On Wednesday, Bloomberg’s Renee Dudley reported that Wal-Mart, the nation’s largest private employer, is “looking at supporting an increase in the federal minimum wage, breaking with business and industry groups that oppose such a measure.” (That same day, Gap Inc., made a surprise announcement that it’s raising the minimum wage it pays its employees to $10 per hour by 2015.)
Wal-Mart is weighing the impact of additional payroll costs against possibly attracting more consumer dollars at its stores, David Tovar, a company spokesman, said today in a telephone interview.
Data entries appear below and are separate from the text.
Compound & Symmetry & Method & Result & experimental value \\
\hline
double perovskite Sr$_2$ZnUO$_6$ & - & HSE06 hybrid DFT & calculated least direct gap 3.66 eV; calculated band gap with spin-orbit coupling 3.36 eV; calculated least direct gap with spin-orbit coupling 3.38 eV & - \\
BaAgF$_5$ & C2/c & HSE06 hybrid DFT & calculated least direct gap 2.08 eV; calculated band gap with spin-orbit coupling 2.09 eV & - \\
Sr$_2$ZnP$_2$ & Ibam & HSE06 hybrid DFT & calculated least direct gap 1.71 eV; calculated band gap with spin-orbit coupling 1.39 eV & - \\
YBSe$_3$ & P2$_1$/c & HSE06 hybrid DFT & calculated least direct gap 2.43 eV; calculated band gap with spin-orbit coupling 2.27 eV & - \\
RbCdAsO$_4$ & R$\bar{3}$ & HSE06 hybrid DFT & calculated least direct gap 4.25 eV; calculated band gap with spin-orbit coupling 4.11 eV & - \\
Ba$_6$Sc$_2$Ga$_4$O$_{15}$ & P2/c & HSE06 hybrid DFT & calculated least direct gap 5.14 eV; calculated band gap with spin-orbit coupling 5.13 eV & - \\
Sr$_3$Co$_3$O$_8$ & Cm & HSE06 hybrid DFT & calculated least direct gap 1.25 eV & - \\
CsTiPo$_2$ & C2/c & HSE06 hybrid DFT & calculated least direct gap 1.79 eV; calculated band gap with spin-orbit coupling 1.77 eV & - \\
NaScTe$_2$ & R$\bar{3}$m & r2SCAN+rVV10 & calculated least direct gap 1.53 eV; calculated band gap with spin-orbit coupling 0.65 eV & band gap = 1.2 eV (powder, optical absorption) \\
SrRuO$_3$ & C222$_1$ & HSE06 hybrid DFT & calculated least direct gap 1.34 eV & - \\
K$_3$HBrCl & P2$_1$/m & HSE06 hybrid DFT & calculated least direct gap 4.88 eV; calculated band gap with spin-orbit coupling 4.75 eV & - \\
SrMgF$_4$ & Cmc2$_1$ & GW (G0W0 from r2SCAN) & calculated least direct gap 11.68 eV; quasiparticle weight at valence top 0.82; quasiparticle weight at conduction bottom 0.90; calculated band gap with spin-orbit coupling 11.68 eV; calculated least direct gap with spin-orbit coupling 11.68 eV & - \\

MACE-MPA-0 (machine-learned potential) predicts that tetragonal Al4Au8BaSn4Sr3 (space group I4mm) has an E_f of -0.6 eV per atom.

DFT-HSE06 predicts that Mg4ZnSSe4 (space group P1) has an E_f of -1.3 eV per atom.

DFT results

We ran optB88-vdW//r²SCAN+rVV10 on the reaction [C2H5O]* + HfCp(NMe2)3 → NMe2* + [C2H5O]Hf(C5H5)(NMe2)2 (HfCp(NMe2)3 = (cyclopentadienyl)tris(dimethylamido)hafnium) at a full inhibitor layer of ethanol (bound by EtOH → C2H5O* + ½ H2; 5.7 per nm²), less one molecule per cell, on bare Ru(0001) surface (1.57 nm² supercell) (remark: not checked against measurements; from a constrained structure, not a true saddle; the products lie above the transition state) and found that its transition-state energy relative to the separated reactants is 0.09 eV.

Computed values

Crystal  System  Theory  Remark  Segregation energy ΔE_seg from a bulk Cu substitutional site (negative if bound) [eV]
Co at the Σ9 (111)/(-1-15)[1-10] asymmetric tilt grain boundary in fcc Cu  substituting for Cu 3.4 Å from the boundary plane, one solute atom per 1.00 nm²  r²SCAN  this method missed its lab check  -0.01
Computed values

ordered InSe0.5S0.5, 2D sheet
functional: PBEsol
remark: doubtful
electron affinity: 4.4 eV

SiO2 [Cc], (010) surface, 4.4 Å film
functional: HSE06@PBE
electron affinity: 2.4 eV
expt.: SiO2 (amorphous): electron affinity 0.9 eV (298 K)

orthorhombic SnSrO3 [Pnma, no. 62], (001) surface, 8.7 Å thick layer
functional: PBEsol+D3(BJ)
electron affinity: 4.8 eV

CdHgS2 [R3m], (11-20) surface, 6.3 Å film
functional: PBEsol
electron affinity: 4.6 eV

GeBiSbTe4, sheet
functional: PBE
remark: doubtful
electron affinity: 4.9 eV

B4N3P [Cm, no. 8], (010) surface, 6.8 Å thick layer
functional: PBE
electron affinity: 3.5 eV

VNa3O4 [I-42m, no. 121], (100) surface, 12.5 Å thick layer
functional: LDA
electron affinity: 3.3 eV

ordered Sn0.5Ge0.25Si0.25 [R3m, no. 160], (11-20) surface, 4.3 Å film with H-terminated surfaces
functional: r2SCAN
electron affinity: 3.0 eV

ZnSe, (110) surface, 7.9 Å thick layer
functional: PBE
electron affinity: 3.5 eV
expt.: electron affinity 4.12 eV ((110) face, photoemission ionisation energy minus band gap)

NaI [Fm-3m], (110) surface, 9.0 Å film
functional: PBE
electron affinity: 2.4 eV
expt.: NaI (Fm-3m): electron affinity 1.5 eV

AlGa4P2As3 [R3m, no. 160], (11-20) surface, 3.9 Å thick layer
functional: LDA
electron affinity: 4.0 eV

SnO2 [P3_121, no. 152], (0001) surface, 10.6 Å thick layer
functional: PBE
electron affinity: 5.7 eV
expt.: SnO2 (P42/mnm): electron affinity 4.8 eV

TlBiSeTe [R3m], (11-20) surface, 6.5 Å film
functional: PBEsol
electron affinity: 4.2 eV

Si2N2O, thin film exposing the (110) face, ca. 14 Å thick, outermost nitrogen exchanged for phosphorus
functional: revPBE+D3
electron affinity: 3.8 eV

rutile MgF2 [P42/mnm], (001) surface, 7.7 Å film
functional: PBE
electron affinity: 1.9 eV

Sn2TiS6, 2D sheet
functional: rev-vdW-DF2
electron affinity: 6.0 eV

DFT results

K$_2$Ba$_5$Mg$_4$Mn$_8$As$_{12}$ in P$\bar{3}$m1, #164 | r2SCAN+rVV10 | net magnetization: 0.0 μ_B/atom
La2Y5Hf6N15 in Cm | TASK | calculated offset of the lowest direct gap above the band gap from the TASK meta-GGA: 0.32 eV
Ag4Zn4Sn3O12 in P3m1 | HSE06 hybrid DFT | calculated E$_g$^SOC: 1.76 eV | density: 6.50 g/cm³ | energy above the convex hull of competing phases: 58 meV atom⁻¹
ZnV$_2$O$_4$ in I4$_1$/a, #88 | r2SCAN+U | net magnetization: 0.0 μ_B/atom
MnCo$_3$ in Fm$\bar{3}$m, #225 | r2SCAN meta-GGA | average volume per atom: 12 A^3/atom
Li7CuGa8S16 in P-4 | r2SCAN+rVV10 | formation energy: -1.1 eV atom⁻¹
IrSi$_3$As$_3$ in Cm, #8 | HSE06 hybrid DFT | formation energy: -0.4 eV atom⁻¹
Ba$_3$MoO$_6$ in P2$_1$/c, #14 | HSE06 hybrid DFT | calculated band gap: 3.5 eV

Increasing the minimum wage means that some of the 140 million people who shop at the chain weekly would “now have additional income,” Tovar said.
Dudley notes that there is precedent for such a move — in 2000, the company used its significant influence to back a minimum wage hike. If it were to do so again today, it would put Wal-Mart at odds with the National Retail Foundation, of which the company is a leading member.
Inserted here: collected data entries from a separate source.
First-principles data

With r2SCAN, we obtain for Bi1 F4 Na1 [P4/mmm] a magnetic moment of 0.0 μB per atom.
With r2SCAN+rVV10, we obtain for FePt (100) deposited on LaTaO₄ (001) (remark: this method failed a lab check: work of separation) a work of separation of 1.22 J/m².
With r2SCAN+rVV10, we obtain for P21/m TiS3(10-1) on Fm-3m CaF2(111) a work of separation of 0.313 J/m², a shortest distance across of 2.19 Å and an interface dipole of 0.592 eV.
Calculations on Ga₀.₆₂₅Al₀.₃₇₅P/AlP (substrate: GaP(001)) with HSE06+SOC yield an electron barrier from the first layer into the second of -0.391 eV, a hole barrier from the first layer into the second of 0.380 eV, a calculated first layer's gap of 2.21 eV and a calculated second layer's gap of 2.20 eV.
Calculations on Nb (111) deposited on cubic HfO₂ (111) with r2SCAN+rVV10 (remark: this method failed a lab check: work of separation) yield a work of separation of 1.54 J/m².
With r2SCAN+rVV10, we obtain for Ru (101̄0) deposited on Ga₂AsP (001) [zincblende (100)] (remark: this method failed a lab check: work of separation) a work of separation of 3.41 J/m².
With r2SCAN+rVV10, we obtain for P4/nmm PaAs2(001) on I4/mcm Ta2B(001) a work of separation of 4.06 J/m², a shortest distance across of 2.78 Å and a contact potential of -0.319 eV.
With r2SCAN+rVV10, we obtain for bilayer Pb5S2I6 a work of separation of 0.214 J/m², a shear stiffness of 20.0 GPa/nm and a gap between the layers' outermost nuclei of 0.323 Å.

{"formula": "CdNiCl₄", "sg": "C2/m", "case": "ε_[010] = -1.2%, uniaxial", "xc": "r2SCAN+rVV10", "net spin moment [μB/atom]": 0.33}
{"formula": "V₃Mn₃Sn₂", "sg": "P6̄m2", "case": "(0001) biaxial strain, ε = +1.6%", "xc": "revPBE", "net spin moment [μB/atom]": 0.34}
{"formula": "Ru₂FeV", "sg": "Fm3̄m", "xc": "revPBE", "net spin moment [μB/atom]": 1.05}
{"formula": "LiGaVS₄", "sg": "Imma", "case": "under biaxial strain of +3% in the (100) plane, other dimensions fixed", "xc": "PBEsol", "net spin moment [μB/atom]": 0.14}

| formula | space group | case | functional | remark | result | observed |
|---|---|---|---|---|---|---|
| 10H-ZnS | P63mc | -1.5% biaxial strain in the (10-10) plane | DFT (PBE) | - | mean electron effective mass 0.17 m_e | unstrained ZnS (phase not stated): electron mass 0.28 m_e (300 K) |
| Cd5S2Se2Te | No. 119 | - | PET-OMAD-S+D3(BJ) (machine-learned potential) | - | volume 27 Å³/atom | - |
| 2H-SiC | - | initial structure: wurtzite | PBE+D3(BJ) | doubtful: it includes the strain energy of another functional's geometry | energy relative to the P3m1 structure 3.89 meV/atom | - |
| AlBN2 | No. 160 | -1% biaxial strain parallel to (0001) | DFT (PBE) | - | mean electron effective mass 0.43 m_e | - |
| Pb3HfSn2O9 | No. 65 | - | DFT (PBE) | doubtful: it includes the strain energy of another functional's geometry | formation energy -1.8 eV/atom | - |
| CdHgTe2 | No. 156 | P3m1 chemical order, 12% hetero-pairs | Stillinger-Weber (force field) | - | volume 34 Å³/atom | - |
| Zn3SSe2 | No. 36 | - | DFT (PBE) | - | hole mass (harmonic mean over directions) 0.332 m_e | - |
| ScFeO3 | No. 148 | using the GaFeO3 cell parameters | DFT (PBE) | - | net magnetic moment 0.0 μB/atom | - |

A cynic might view the move as a way to shape a policy that Wal-Mart sees coming either way — perhaps the retailer will end up backing an increase to $9 per hour as a way of undermining President Obama’s call for a $10.10 per hour minimum. Or perhaps it sees it as a way to gain some positive public relations — last year, Wal-Mart sank $3 million into its “Real Wal-Mart” campaign to convince the public that it is a kindhearted company that loves its workers.
But that’s probably too cynical. The reality is that the company doesn’t only employ low-wage workers, it also relies on them for a decent chunk of its customer base. And with 95 percent of the income gains in the first four years of the recovery going to the top one percent of households, many of those customers are tapped out.
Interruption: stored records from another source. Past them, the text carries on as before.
r²SCAN-D4//ωB97X-D3(BJ) gives the gas-phase protolysis CoCp2 + HI → CoCpI + CpH (remark: the same calculation in ωB97M-V missed its lab check on activation energies) a transition-state enthalpy at 298 K (relative to the separated reactants, doublet path, step 2 of 2) of 26.8 kJ/mol.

DFT results

Compound & Symmetry & Method & Shortest distance from Si to another atom [Å] \\
\hline
silicon(IV) oxide (SiO$_{2}$) & C2 & DFT-PBEsol & 1.611 \\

DFT results

| compound | symmetry | functional | birefringence | refractive index |
|---|---|---|---|---|
| Y3U2O10 | #12 | PBEsol+U, on the structure from r2SCAN, of the electrons alone, at long wavelengths | 0.111 | 2.433 |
Calculations on trigonal RuCo₂NiGe₂ (space group P3m1) with DFT-HSE06 yield a theoretical electronic band gap of 0.00 eV.
With DFT-r2SCAN, we obtain for triclinic Ge₄RuP₄ (space group P1) (uniaxially strained by -2.25% along [100]) an average volume per atom of 17.9 A^3/atom.
With SOGGA11, we obtain for orthorhombic Ta₃SiC (space group Cmcm) an E_form of -0.70 eV/atom.
With BLYP, we obtain for MgZn3STe3 (space group Amm2) (remark: doubtful: the differences between the cells may be largely numerical noise or rounding) a me* of 0.10 m0.
With rigid-ion Morse (force field), we obtain for monoclinic gadolinium zirconate (space group C2/m) (remark: without LO-TO splitting) a highest Γ-point phonon frequency of 1024 cm⁻¹.
Calculations on orthorhombic Ba₂Mg₄CoPt (space group Amm2) (Amm2 configuration, 67% heteroatomic pairs) with SOGGA11 yield a theoretical electronic band gap of 0.00 eV.
Calculations on UOsGa5 (space group P4/mmm) (+3% biaxial strain in the (100) plane) with optB88-vdW+SOC yield a D(E) averaged from about 0.4 eV below to about 0.4 eV above EF of 0.843 states/eV per atom, a maximum local spin moment of 1.513 Bohr magnetons and a largest orbital moment magnitude on any atom of 1.587 Bohr magnetons.
With DFT-PBEsol, we obtain for AlB2-type tantalum diboride (space group P6/mmm) (+3.6% strain along the [112̄0] axis, no transverse cell relaxation) (remark: without LO-TO splitting) a highest Γ-point phonon frequency of 787 cm⁻¹.
Calculations on monoclinic Sr₂IrInO₆ (space group C2/m) with DFT-r2SCAN yield a magnetization M of 0.20 μB/atom.
With DFT-r2SCAN, we obtain for rhombohedral MnCr₂PbSe₆ (space group R3) a D(E) averaged from about 0.2 eV below to about 0.2 eV above EF of 0.298 states/eV per atom, a spin polarisation of the electronic states near the Fermi level of 79.47 % and a maximum local spin moment of 3.842 Bohr magnetons.
With DFT-PBEsol, we obtain for ZnInAsS (space group R3m) (remark: without LO-TO splitting) a highest Γ-point phonon frequency of 276 cm⁻¹.
With PET-OMAD-S (machine-learned potential), we obtain for rhombohedral Ge₇STe₆ (space group R3̄m) a shear modulus (VRH average) of 30.68 GPa, a VRH-averaged elastic modulus E of 77.31 GPa, an elastic modulus C11 of 92.14 GPa, an elastic modulus C12 of 26.99 GPa, an elastic modulus C13 of 42.38 GPa and an elastic modulus C33 of 75.47 GPa.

Earlier this month, Nelson Schwartz reported for The New York Times that businesses that cater to high-end clientele are doing great, but those that sell to working people are feeling the pinch. He wrote:
In 2012, the top 5 percent of earners were responsible for 38 percent of domestic consumption, up from 28 percent in 1995…Even more striking, the current recovery has been driven almost entirely by the upper crust… Since 2009, the year the recession ended, inflation-adjusted spending by this top echelon has risen 17 percent, compared with just 1 percent among the bottom 95 percent.
More broadly, about 90 percent of the overall increase in inflation-adjusted consumption between 2009 and 2012 was generated by the top 20 percent of households in terms of income.
By and large, those aren’t Wal-Mart shoppers.
Adding to the company’s problems is Washington’s shortsighted policymaking. Wal-Mart offered investors a gloomy forecast today, and as Reuters noted, “it blamed sharp cuts in food stamp benefits and higher payroll taxes that will hit disposable income for its core customers.” Wal-Mart gets over half of its sales from its grocery business.
With its relentless innovation in union-busting, and the “Wal-Mart effect” pushing down wages across its global supply chain, the Arkansas-based behemoth may have done more to squeeze the working class than any other firm. If it does decide to wield its considerable clout in support of a federal minimum wage hike, it won’t be a sign of sudden enlightenment — it will be the result of the company concluding that wages have fallen so low that its customers are struggling to buy its cheap imports.
But regardless of the company’s rationale, getting behind a pay raise for the working poor would help boost incomes for tens of million American workers. Let’s hope the company makes the right decision.